The solution: A three‑layer deletion model This is the only model that satisfies both Lemmy’s architecture and user expectations.
Layer 1 — Local hard deletion (guaranteed) When a user deletes a post/comment:
the content is wiped from their home server
the object can remain as a placeholder to preserve thread structure
media files are fully removed
This part is already possible.
Layer 2 — Federated delete signal (best‑effort) When deletion happens, the home server sends a message:
“This content is deleted — purge your copy.”
Servers that respect federation will:
delete their cached copy
update the thread
remove the content from search
Servers that don’t care will ignore it — but that’s already true today.

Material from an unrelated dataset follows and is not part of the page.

Calculated properties

ZrCuSiAs-type LaMnAsO / r²SCAN / net spin moment: 0.00 Bohr magnetons per atom
HfZrCo2Zn (space group Imm2, orthorhombic) / r²SCAN / elastic stiffness constant C11: 207 GPa / elastic stiffness constant C12: 112 GPa / elastic stiffness constant C13: 123 GPa / elastic stiffness constant C22: 254 GPa / elastic stiffness constant C23: 82.6 GPa / elastic stiffness constant C33: 236 GPa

This is the missing piece Lemmy needs to implement.
Layer 3 — User‑initiated purge request (optional escalation) Admins already have a purge tool that:
deletes content locally
sends a federated purge request
is accepted by most servers
Expose this to users in a controlled way:
rate‑limited
confirmation required
optional admin approval
This gives users real deletion power without enabling abuse.
Thanks for the clarification — that helps me understand the current behavior much better. I didn’t realize Lemmy already sends a proper ActivityPub delete signal, and it makes sense that different servers handle it differently.
From a user perspective, the part that still feels incomplete is that deleted posts and comments remain visible as “deleted by creator,” even when the content itself is gone. I understand why the object can’t be purged instantly for moderation reasons, but it does create the impression that deletion isn’t really happening.
What I’m hoping for is a more user‑friendly deletion experience — something that preserves moderation needs and federation realities, but still gives users a clearer sense of control over their own content. Even if perfect deletion across all servers isn’t possible, improving the local UX would go a long way.
I appreciate you taking the time to explain the technical side.